● What the task asks: Down to the final line, write out the data below exactly.

Stored items:
______

Relaxed structures: Na2Cu4S3

Biaxial strain was applied to Na2Cu4S3 in the (010) plane. Positive strain is tensile. The atoms and the rest of the lattice relaxed, so that the only stress is the imposed one.

Na2Cu4S3 (C2/m), -2.4% biaxial strain in the (010) plane, relaxed in r2SCAN:
{"group": "C2/m", "cell": {"a": 15.59, "b": 3.853, "c": 9.953, "beta": 107.92}, "sites": [["Cu", "4i", 0.0125, 0.5, 0.8804], ["Cu", "4i", 0.0246, 0.5, 0.6328], ["Cu", "4i", 0.0891, 0, 0.0876], ["Cu", "4i", 0.0921, 0, 0.5133], ["Na", "4i", 0.168, 0, 0.8422], ["Na", "4i", 0.1881, 0.5, 0.3444], ["S", "4i", 0.0291, 0, 0.2744], ["S", "4i", 0.1495, 0.5, 0.0439], ["S", "4i", 0.1678, 0.5, 0.6183]]}

Na2Cu4S3 (C2/m), -2.4% biaxial strain in the (010) plane, relaxed in PBEsol:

______

● Task result:
Relaxed structures: Na2Cu4S3

Biaxial strain was applied to Na2Cu4S3 in the (010) plane. Positive strain is tensile. The atoms and the rest of the lattice relaxed, so that the only stress is the imposed one.

Na2Cu4S3 (C2/m), -2.4% biaxial strain in the (010) plane, relaxed in r2SCAN:
{"group": "C2/m", "cell": {"a": 15.59, "b": 3.853, "c": 9.953, "beta": 107.92}, "sites": [["Cu", "4i", 0.0125, 0.5, 0.8804], ["Cu", "4i", 0.0246, 0.5, 0.6328], ["Cu", "4i", 0.0891, 0, 0.0876], ["Cu", "4i", 0.0921, 0, 0.5133], ["Na", "4i", 0.168, 0, 0.8422], ["Na", "4i", 0.1881, 0.5, 0.3444], ["S", "4i", 0.0291, 0, 0.2744], ["S", "4i", 0.1495, 0.5, 0.0439], ["S", "4i", 0.1678, 0.5, 0.6183]]}

Na2Cu4S3 (C2/m), -2.4% biaxial strain in the (010) plane, relaxed in PBEsol:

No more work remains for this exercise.